- [YOUR OBJECTIVE] Only these lines are needed: the first line of the entries below through the line with "VGaS2; No. 166;", each returned exactly.

- [SOURCE RECORDS]
Calculated properties

LAK predicts that tritin tetraoxide (Sn<sub>3</sub>O<sub>4</sub>) (space group P2<sub>1</sub>/c) (+0.75% strain applied along the [001] axis) has a hole effective mass m<sub>h</sub>* harmonically averaged over directions of 2.076 m_e.
DFT (PBEsol) predicts that VCr<sub>2</sub>MgB<sub>4</sub> (space group Pmmm) has a wavenumber of the lowest-lying optical phonon at the Brillouin zone centre (negative if imaginary) of 203.0 cm^-1.
DFT (PBEsol) gives W<sub>2</sub>Pt<sub>3</sub> (space group I4/mmm) (lattice parameters set to V<sub>2</sub>Pt<sub>3</sub> values) a near-Fermi-level density of states (DOS, window half-width ≈ 0.2 eV) of 0.765 states/eV per atom.
HSE06+D3 gives WMo2Se6 (space group P-6m2) (+3% biaxial strain in the (0001) plane) a calculated electronic band gap of 1.0 eV.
Calculated properties

Crystal; Space group; Case; Theory; Remark; Result
tetragonal TaRu; -; [001] axis strained uniaxially by +1.5%; HSE06; -; "D(E) averaged from about 0.2 eV below to about 0.2 eV above E_F 0.625 states/eV per atom; average electron speed at the Fermi level 7.469 10⁵ m/s"
VGaS2; No. 166; -; r2SCAN; -; enthalpy of formation -0.72 eV atom⁻¹
CrMoSi3C5; No. 160; -; PBEsol; -; "mass per unit volume 4.429 g/cm3; mean nearest-neighbour distance 1.904 Å; lattice parameter along the a axis 3.096 Å; length of lattice vector c 39.60 Å; mean Cr-site bond distance (CN = 4) 1.932 Å"
La2FeAlO6; C2/m; +3% biaxial strain in the (001) plane, other dimensions held; r2SCAN; -; "mean nearest-neighbour distance 2.048 Å; shortest center-to-vertex distance in the La coordination polyhedron 2.411 Å; maximum first-shell bond length around lanthanum 2.570 Å"
LaAuZn2Si; No. 44; +2.4% [100] uniaxial strain, lateral dimensions fixed; r2SCAN; -; "D(E) averaged from about 0.2 eV below to about 0.2 eV above E_F 0.345 states/eV per atom; strain energy 5.055 meV atom⁻¹; uniaxial stress (tension positive) 3.536 GPa"
Ca3HgO; Pm-3m; on the lattice of Ca3ZnO; r2SCAN; doubtful; "shear sound speed (polycrystalline) 2.665 km s⁻¹; Debye temperature derived from elastic moduli 313.3 K"
Co9B2Ge4; I-42m; -; BEEF-vdW; -; "D(E) averaged from about 0.4 eV below to about 0.4 eV above E_F 0.818 states/eV per atom; spin polarization near the Fermi level -28.48 %; largest atomic spin magnetic moment 0.657 μB"
Mn3FeAl4; P4/mmm; -; PBEsol; -; magnetization M 0.75 μB per atom
Hf3GeO8; No. 121; -; r2SCAN; -; incompressibility 230 GPa
SrAuAl; No. 62; -; MACE-MPA-0 (machine-learned potential); without LO-TO splitting; highest Γ-point phonon frequency 217 cm-1
Nb4Mo2Si3Ge; No. 74; -; HSE06; doubtful: it includes the strain energy of another functional's geometry; enthalpy of formation -0.57 eV atom⁻¹
BaSrCaFeO6; P42/mmc; -; SOGGA; -; magnetization M 0.40 μB per atom
Ag2FeCuP2O8; No. 81; -; HSE06; doubtful: it relaxed to a cell whose proportions differ from the given one's by over 8%; calculated energy band gap 1.51 eV
CrPt2; No. 139; -; SevenNet-0 (machine-learned potential); -; enthalpy of formation -0.28 eV atom⁻¹
MgZnPb2P4O16; No. 12; -; SevenNet-0 (machine-learned potential); -; incompressibility 59 GPa
HfCdMg2; P4/mmm; -; PBEsol; -; "mass per unit volume 6.896 g/cm3; mean nearest-neighbour distance 3.016 Å; lattice parameter along the a axis 4.265 Å; length of lattice vector c 4.493 Å; mean Hf-site bond distance (CN = 12) 3.071 Å"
Calculated properties

* Na2HgO2 (space group I4/mmm), neutral Li interstitial, 25-atom cell, from the pure elements: SevenNet-l3i5+D3(BJ) (machine-learned potential) energy of formation -1.34 eV
* (001) beta-GaAlO3 surface (space group C2/m, monoclinic), 11.2 Å thin film: HSE06@PBE computed electronic band gap 3.12 eV [observed: GaAlO3 (alloy, R-3c): band gap 6.45 eV (film, XPS energy-loss onset)]
* paramelaconite (Cu4O3), neutral vacant copper site (VCu) (2-fold site), calculated in a cell of 28 atoms: DFT-PBE avg. 1NN radial relaxation around the defect (+ outward, − inward) 0.150 angstrom, largest displacement magnitude among host-lattice atoms 0.150 angstrom
* rhombohedral chromium(III) chloride (space group R-3, rhombohedral), two-dimensional structure, thickness of 2 layers: DFT (LDA) ionization potential (IP) 6.32 eV
* LiCaSn (space group P-6m2, hexagonal), zinc incorporated on the lithium sublattice (ZnLi) (3-fold site), 1 of 12 replaced: r2SCAN+rVV10 (remark: doubtful) electronic DOS in a window of about ±0.4 eV centered on the Fermi energy 0.300 states/eV per atom
* (100) magnesium titanate surface (space group C2/m, monoclinic), 19.0 Å thin film: DFT-PBE ionization potential (IP) 7.57 eV
* orthorhombic germanium monosulfide, two-dimensional structure, thickness of 2 layers: rev-vdW-DF2 computed electronic band gap 1.41 eV [observed: GeS (Pnma): band gap 1.6 eV (nanostructure, 60 layers, absorption edge)]
* SnGeSeTe (space group Pm, monoclinic): DFT (LDA) computed electronic band gap 0.15 eV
DFT results

Task: estimate the HISS result for a Si vacancy with added H near the interface of SiO2 on the polar faces of 4H-SiC (3.2 Å into the 4H-SiC from interface 1, the Si face, (0001), of 4H-SiC against SiO2) (remark: one site in one model; the defect moves or rebonds away from this site; the passivant doesn't stay bonded at the defect; not checked against measurements).
Answer: H binding energy Eb (vs. free atom, positive = bound, EF at the 4H-SiC VBM) 3.09 eV

Q: What does HISS give for V_O with added H near the a-Al2O3/a-InGaZnO4 interface (5.1 Å into the amorphous Al2O3 from interface 1) (remark: one site in one model; a nearby site is lower; a lower state of another sort isn't counted; a lower structure may be missing; the passivant doesn't stay bonded at the defect; not checked against measurements)?
A: The Eb(H) at EF = EV of a-InGaZnO4 (vs. free H atom, Eb > 0 means bound) is 6.27 eV and the detachment energy of hydrogen as a free atom when the Fermi level lies at midgap of amorphous InGaZnO4 is 4.50 eV.

Task: estimate the r2SCAN meta-GGA result for an N dangling bond (backed by three Ga) with added H near the interface of SiO2 on the polar faces of GaN (1.1 Å into the GaN from interface 2, the N face, (000-1), of GaN against SiO2) (remark: one site in one model; a lower structure may be missing; not checked against measurements).

One NH3 molecule in hydrogenated amorphous carbon (a-C:H, 36 at.% H, C96H54 cell) (at one cell's bottleneck, in a ring of 21 C atoms, centred 1.25 Å from the nearest atom of the undisturbed glass, closest contact H to H 1.65 Å) was studied in rev-vdW-DF2 on r2SCAN+rVV10 geometries (remark: not checked against measurements; the glass is a bond-switching model; for the intact gas, which may also react with the glass), where its permeation barrier (highest point on the lowest-barrier path through the glass, relative to the free gas) equals 1.42 eV and its diffusion energy barrier ΔE_diff (top of the easiest pathway through the glass, with the lowest-energy site as zero) equals 1.97 eV.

DFT results

compound & symmetry & case & method & result \\
\hline
CuFeBr2I2 & P1 & -1% biaxial strain in the (010) plane & r²SCAN+rVV10 & largest atomic spin magnetic moment 3.710 μ_B; strain energy E$_{s}$ 0.607 meV/atom; average in-plane normal stress (+ tensile, − compressive) -0.308 GPa \\
NaCl & R3m & - & PBEsol+D3 & directionally averaged hole effective mass (harmonic mean) 2.165 m0 \\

According to PET-MAD-S 1.6+D3(BJ) (machine-learned potential), monoclinic ordered Ga0.8Al0.2As0.2P0.2Sb0.6 in Cm (+3% strain applied along the [001] axis) has a V/N of 25.8 Å³ per atom.
At the PBE level, trigonal CdCuAl2 in P-3m1 shows a V/N of 19.0 Å³ per atom.
At the PBEsol level, monoclinic Al3PAs2 in Cm shows a V/N of 22.1 Å³ per atom.
According to SevenNet-0 (machine-learned potential), Sr2ZrTiO6 in P4mm has a V/N of 13.7 Å³ per atom.
According to PET-OMat-S (machine-learned potential), GeSi4C in Imm2 has a V/N of 17.3 Å³ per atom.
According to r2SCAN, rhombohedral ordered Sc0.5Ga0.5N in R-3m (under biaxial strain of +0.5% in the (10-10) plane) has a V/N of 10.5 Å³ per atom.
According to PBEsol, cubic AuInV4Se8 in F-43m has a V/N of 21.6 Å³ per atom.
According to PBEsol, monoclinic PtPdNi2 in C2/m has a V/N of 12.9 Å³ per atom.
Experiment gives Ta (Im-3m) a volume of 18.01 Å³/atom (diffraction). According to PW91, bcc Ta has a V/N of 18.3 Å³ per atom.
As measured, Si (Fd-3m) has a volume of 20.02 Å³/atom (diffraction). At the SCC-DFTB (tight binding) level, hexagonal diamond Si in P63/mmc shows a V/N of 20.4 Å³ per atom.
At the PBEsol level, PtTl4 in Im-3m (at 2 GPa) shows a V/N of 27.0 Å³ per atom.
According to PBEsol, monoclinic Ga2AlSb3 in Cc has a V/N of 28.7 Å³ per atom.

PET-MAD-S 1.6 (machine-learned potential) predicts that SiSb3 (R-3m) has a Hill shear modulus of 10.61 GPa, a Hill-averaged Young's modulus of 28.59 GPa, an elastic constant C11 of 90.58 GPa, an elastic constant C12 of 31.18 GPa, an elastic constant C13 of 18.81 GPa and an elastic constant C33 of 25.21 GPa.
PET-OMat-S (machine-learned potential) predicts that intermetallic Hf₄CuAl (P4/mmm) has a Hill shear modulus of 47.32 GPa, a Hill-averaged Young's modulus of 124.0 GPa, an elastic constant C11 of 168.2 GPa, an elastic constant C12 of 56.98 GPa, an elastic constant C13 of 100.0 GPa and an elastic constant C33 of 130.6 GPa.
PET-OMat-S (machine-learned potential) gives the nickel germanide NiGe₂ (Fm-3m) a Hill shear modulus of 24.22 GPa, a Hill-averaged Young's modulus of 67.61 GPa, an elastic constant C11 of 156.4 GPa, an elastic constant C12 of 83.61 GPa, an elastic constant C44 of 18.34 GPa and a Hill-averaged Poisson ratio of 0.396.
DFT (PBEsol) gives CsRbSrH4 (Cmcm) (on the lattice of CsRbCaH4) a Hill shear modulus of 12.30 GPa, a Hill-averaged Young's modulus of 31.79 GPa, a Hill-averaged Poisson ratio of 0.292, a polycrystalline longitudinal sound velocity of 3.497 km/s and a transverse sound velocity v_t of the polycrystalline aggregate of 1.894 km/s.
PET-OMat-S (machine-learned potential) gives HgInPS (R3m) a Hill shear modulus of 24.23 GPa, a Hill-averaged Young's modulus of 62.96 GPa, an elastic constant C11 of 86.26 GPa, an elastic constant C12 of 32.32 GPa, an elastic constant C13 of 32.34 GPa and an elastic constant C33 of 105.1 GPa.
MACE-MPA-0 (machine-learned potential) predicts that SrC₄O₄ (I4₁/amd) has a Hill shear modulus of 15.09 GPa, a Hill-averaged Young's modulus of 40.97 GPa, an elastic constant C11 of 73.34 GPa, an elastic constant C12 of 15.38 GPa, an elastic constant C13 of 30.43 GPa and an elastic constant C33 of 177.8 GPa.
PET-OMat-S (machine-learned potential) gives intermetallic ScTi₄Ga₅ (P4/mmm) a Hill shear modulus of 54.42 GPa, a Hill-averaged Young's modulus of 138.8 GPa, an elastic constant C11 of 151.8 GPa, an elastic constant C12 of 66.13 GPa, an elastic constant C13 of 83.31 GPa and an elastic constant C33 of 159.8 GPa.
DFT (PBEsol) predicts that the strontium zinc bismuth hydride SrZnBiH (P3m1) has a Hill shear modulus of 29.32 GPa, a Hill-averaged Young's modulus of 71.75 GPa, an elastic constant C11 of 102.8 GPa, an elastic constant C12 of 31.67 GPa and an elastic constant C13 of 21.35 GPa.
Stillinger-Weber (force field) gives ordered ZnS₀.₂₅Te₀.₇₅ (P3m1) a Hill shear modulus of 28.86 GPa, a Hill-averaged Young's modulus of 76.71 GPa, an elastic constant C11 of 127.1 GPa, an elastic constant C12 of 64.22 GPa, an elastic constant C13 of 47.78 GPa and an elastic constant C33 of 105.5 GPa.
MACE-MPA-0 (machine-learned potential) predicts that the tantalum chromium boride TaCr₂B₄ (Immm) has a Hill shear modulus of 197.2 GPa, a Hill-averaged Young's modulus of 481.9 GPa, a Hill-averaged Poisson ratio of 0.222, a polycrystalline longitudinal sound velocity of 7.884 km/s, a transverse sound velocity v_t of the polycrystalline aggregate of 4.712 km/s and a Θ_D (elastic) of 752.9 K.
PET-OMat-S (machine-learned potential) predicts that intermetallic Zr₂CrHf₂Mn (Cmcm) has a Hill shear modulus of 35.53 GPa, a Hill-averaged Young's modulus of 95.64 GPa, a Hill-averaged Poisson ratio of 0.346, a polycrystalline longitudinal sound velocity of 3.975 km/s, a transverse sound velocity v_t of the polycrystalline aggregate of 1.930 km/s and a Θ_D (elastic) of 243.0 K.
MACE-MPA-0 (machine-learned potential) predicts that Sn₃Ge₃Se₅Te (P3m1) has a Hill shear modulus of 11.00 GPa, a Hill-averaged Young's modulus of 28.98 GPa, an elastic constant C11 of 64.71 GPa, an elastic constant C12 of 21.20 GPa, an elastic constant C13 of 20.99 GPa and an elastic constant C33 of 22.18 GPa.
SevenNet-l3i5 (machine-learned potential) gives CaTiSeO6 (P312) a Hill shear modulus of 45.55 GPa, a Hill-averaged Young's modulus of 119.0 GPa, an elastic constant C11 of 224.0 GPa, an elastic constant C12 of 111.1 GPa, an elastic constant C13 of 51.21 GPa and an elastic constant C33 of 120.2 GPa.
MEAM (force field) predicts that intermetallic Cr₃Co (Pm-3n) has a Hill shear modulus of 143.3 GPa, a Hill-averaged Young's modulus of 343.7 GPa, an elastic constant C11 of 402.6 GPa, an elastic constant C12 of 84.26 GPa, an elastic constant C44 of 133.6 GPa and a Hill-averaged Poisson ratio of 0.199.
SevenNet-l3i5 (machine-learned potential) gives ordered ZnSn₀.₅Ge₀.₅O₃ (R3) a Hill shear modulus of 79.12 GPa, a Hill-averaged Young's modulus of 206.8 GPa, an elastic constant C11 of 315.8 GPa, an elastic constant C12 of 146.1 GPa, an elastic constant C13 of 110.6 GPa and an elastic constant C33 of 258.2 GPa.
optB88-vdW predicts that 1T-ZrSe2 (P-3m1) (at 0.5 GPa) has a Hill shear modulus of 24.58 GPa, a Hill-averaged Young's modulus of 60.90 GPa, an elastic constant C11 of 117.9 GPa, an elastic constant C12 of 26.40 GPa and an elastic constant C13 of 12.99 GPa.
PET-MAD-S 1.6+D3(BJ) (machine-learned potential) predicts that ordered Ga₀.₇₅Al₀.₂₅Se₀.₆₂₅S₀.₃₇₅ (P3m1) has a Hill shear modulus of 21.06 GPa, a Hill-averaged Young's modulus of 52.91 GPa, an elastic constant C11 of 108.4 GPa, an elastic constant C12 of 31.14 GPa, an elastic constant C13 of 10.56 GPa and an elastic constant C33 of 43.77 GPa.
HSE06 hybrid DFT predicts that the nickel manganese niobium oxide NiMn₂NbO₆ (P1) has a Hill shear modulus of 65.93 GPa, a Hill-averaged Young's modulus of 174.9 GPa, a maximum spin magnetic moment on a single atom of 4.332 Bohr magnetons, a Hill-averaged Poisson ratio of 0.326, a polycrystalline longitudinal sound velocity of 6.846 km/s and a transverse sound velocity v_t of the polycrystalline aggregate of 3.475 km/s.
MACE-MPA-0 (machine-learned potential) gives the titanium gallium carbide Ti₆Ga₂C (Fm-3m) a Hill shear modulus of 54.65 GPa, a Hill-averaged Young's modulus of 145.0 GPa, an elastic constant C11 of 169.9 GPa, an elastic constant C12 of 124.1 GPa, an elastic constant C44 of 96.47 GPa and a Hill-averaged Poisson ratio of 0.327.
SevenNet-0 (machine-learned potential) predicts that intermetallic LiNi₂ (Fd-3m) has a Hill shear modulus of 49.00 GPa, a Hill-averaged Young's modulus of 132.5 GPa, an elastic constant C11 of 188.2 GPa, an elastic constant C12 of 129.4 GPa, an elastic constant C44 of 68.97 GPa and a Hill-averaged Poisson ratio of 0.352.
CHGNet 0.3.0 (machine-learned potential) predicts that full-Heusler HfNi2Sn (Fm-3m) has a Hill shear modulus of 9.34 GPa, a Hill-averaged Young's modulus of 27.42 GPa, an elastic constant C11 of 147.5 GPa, an elastic constant C12 of 139.1 GPa, an elastic constant C44 of 15.86 GPa and a Hill-averaged Poisson ratio of 0.468.
PET-MAD-S 1.6 (machine-learned potential) predicts that Ga5AlP2As4 (Pmm2) has a Hill shear modulus of 42.79 GPa, a Hill-averaged Young's modulus of 106.2 GPa, a Hill-averaged Poisson ratio of 0.241, a hardness (Vickers, empirical estimate) of 6.462 GPa, a polycrystalline longitudinal sound velocity of 5.194 km/s and a transverse sound velocity v_t of the polycrystalline aggregate of 3.034 km/s.
N12 gives AgCu₂PTe₄ (I-42m) a Hill shear modulus of 20.45 GPa, a Hill-averaged Young's modulus of 54.35 GPa, an elastic constant C11 of 71.64 GPa, an elastic constant C12 of 45.24 GPa, an elastic constant C13 of 44.71 GPa and an elastic constant C33 of 64.35 GPa.
PET-MAD-S 1.6 (machine-learned potential) gives the scandium selenide Sc₆Se₅ (C2/m) a Hill shear modulus of 48.97 GPa, a Hill-averaged Young's modulus of 122.6 GPa, a Hill-averaged Poisson ratio of 0.251, a polycrystalline longitudinal sound velocity of 5.569 km/s, a transverse sound velocity v_t of the polycrystalline aggregate of 3.209 km/s and a Θ_D (elastic) of 383.9 K.
MACE-MPA-0 (machine-learned potential) gives intermetallic NbCd₃ (Pm-3m) a Hill shear modulus of 53.17 GPa, a Hill-averaged Young's modulus of 136.0 GPa, an elastic constant C11 of 141.2 GPa, an elastic constant C12 of 83.24 GPa, an elastic constant C44 of 79.78 GPa and a Hill-averaged Poisson ratio of 0.279.
EAM (force field) predicts that intermetallic Ni₂CuAl (P4/mmm) (remark: doubtful: it relaxed to a cell whose proportions differ from the given one's by over 8%) has a Hill shear modulus of 31.80 GPa, a Hill-averaged Young's modulus of 81.97 GPa, an elastic constant C11 of 88.14 GPa, an elastic constant C12 of 59.57 GPa, an elastic constant C13 of 51.69 GPa and an elastic constant C33 of 81.79 GPa.
SevenNet-l3i5 (machine-learned potential) predicts that the sodium beryllium arsenide NaBe₄As₃ (R-3m) has a Hill shear modulus of 20.79 GPa, a Hill-averaged Young's modulus of 56.26 GPa, an elastic constant C11 of 113.7 GPa, an elastic constant C12 of 50.08 GPa, an elastic constant C13 of 39.30 GPa and an elastic constant C33 of 94.11 GPa.
PET-OMAD-S (machine-learned potential) gives ordered CdPb₄Se₁.₅S₀.₅Te₃ (Pm) a Hill shear modulus of 7.95 GPa, a Hill-averaged Young's modulus of 21.72 GPa, a Hill-averaged Poisson ratio of 0.366, a polycrystalline longitudinal sound velocity of 2.249 km/s, a transverse sound velocity v_t of the polycrystalline aggregate of 1.034 km/s and a Θ_D (elastic) of 108.6 K.
PET-OMat-S (machine-learned potential) predicts that the iron indium silicide Fe₆InSi (P-6m2) has a Hill shear modulus of 50.91 GPa, a Hill-averaged Young's modulus of 135.2 GPa, an elastic constant C11 of 202.2 GPa, an elastic constant C12 of 105.0 GPa, an elastic constant C13 of 78.97 GPa and an elastic constant C33 of 252.9 GPa.
SevenNet-0 (machine-learned potential) gives the titanium vanadium indium boride TiV₃In₂B₂ (P3m1) a Hill shear modulus of 45.26 GPa, a Hill-averaged Young's modulus of 120.2 GPa, an elastic constant C11 of 169.8 GPa, an elastic constant C12 of 83.19 GPa, an elastic constant C13 of 88.63 GPa and an elastic constant C33 of 191.1 GPa.
Stillinger-Weber (force field) gives Hg₃Zn₃SSe₅ (P3m1) a Hill shear modulus of 24.11 GPa, a Hill-averaged Young's modulus of 64.00 GPa, an elastic constant C11 of 103.3 GPa, an elastic constant C12 of 48.73 GPa, an elastic constant C13 of 40.58 GPa and an elastic constant C33 of 91.73 GPa.
MACE-MPA-0 (machine-learned potential) gives intermetallic AgPd₄NiSn₂ (Amm2) a Hill shear modulus of 32.23 GPa, a Hill-averaged Young's modulus of 88.94 GPa, a Hill-averaged Poisson ratio of 0.380, a polycrystalline longitudinal sound velocity of 3.972 km/s, a transverse sound velocity v_t of the polycrystalline aggregate of 1.750 km/s and a Θ_D (elastic) of 231.7 K.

- [PROBLEM SOLUTION]
Calculated properties

LAK predicts that tritin tetraoxide (Sn<sub>3</sub>O<sub>4</sub>) (space group P2<sub>1</sub>/c) (+0.75% strain applied along the [001] axis) has a hole effective mass m<sub>h</sub>* harmonically averaged over directions of 2.076 m_e.
DFT (PBEsol) predicts that VCr<sub>2</sub>MgB<sub>4</sub> (space group Pmmm) has a wavenumber of the lowest-lying optical phonon at the Brillouin zone centre (negative if imaginary) of 203.0 cm^-1.
DFT (PBEsol) gives W<sub>2</sub>Pt<sub>3</sub> (space group I4/mmm) (lattice parameters set to V<sub>2</sub>Pt<sub>3</sub> values) a near-Fermi-level density of states (DOS, window half-width ≈ 0.2 eV) of 0.765 states/eV per atom.
HSE06+D3 gives WMo2Se6 (space group P-6m2) (+3% biaxial strain in the (0001) plane) a calculated electronic band gap of 1.0 eV.
Calculated properties

Crystal; Space group; Case; Theory; Remark; Result
tetragonal TaRu; -; [001] axis strained uniaxially by +1.5%; HSE06; -; "D(E) averaged from about 0.2 eV below to about 0.2 eV above E_F 0.625 states/eV per atom; average electron speed at the Fermi level 7.469 10⁵ m/s"
VGaS2; No. 166; -; r2SCAN; -; enthalpy of formation -0.72 eV atom⁻¹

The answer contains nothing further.